→ What to do:
[A] Using the text on Storage Gateway, answer these questions, marking the answers in the same way.
(i) To which destinations does the service back data?
(ii) How many distinct gateway types are offered?
(iii) What does each gateway type emulate?
[B] List all the forms in which, according to the text on Storage Gateway, the service appears to local applications.

*** Supplied text ***

AWS Storage
Storage Gateway
Hybrid cloud storage bridge connecting on-premises environments to AWS
AWS Storage Gateway is a hybrid cloud storage service that connects on-premises environments to AWS storage, appearing to local applications as a standard file share, iSCSI volume, or virtual tape library while seamlessly backing data to S3, EBS snapshots, or S3 Glacier. It enables organizations to extend on-premises storage to the cloud without re-architecting applications, making it a key migration and hybrid connectivity tool. Storage Gateway bridges the gap between legacy on-premises workloads and cloud-native storage.
Storage Gateway Types - Choosing the Right Mode
Storage Gateway offers four distinct gateway types, each emulating a different storage protocol to integrate with existing on-premises applications without code changes.

*** End of Supplied text ***
*** Dataset excerpt ***

* Ta3Ni3Ge2Si (P-62m, #189): ML-r2SCAN meta-GGA ρλ along the worst axis 27.0 ×10⁻¹⁶ Ω m²
* PtZnMn (P21/m): ML-r2SCAN meta-GGA ρλ along the worst axis 24.6 ×10⁻¹⁶ Ω m²
* La5Y4Zn5Ag2Sn2 (P1, #1): ML-r2SCAN meta-GGA ρλ along the worst axis 47.9 ×10⁻¹⁶ Ω m²
* CaCu2Sn (R-3m, #166): ML-r2SCAN meta-GGA ρλ along the worst axis 30.2 ×10⁻¹⁶ Ω m²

*** End of Dataset excerpt ***

→ Answers by item:
[A]
(i) It backs data to S3, EBS snapshots, or S3 Glacier.
(ii) Four distinct gateway types are offered.
(iii) Each gateway type emulates a different storage protocol.

[B]
- A standard file share
- An iSCSI volume
- A virtual tape library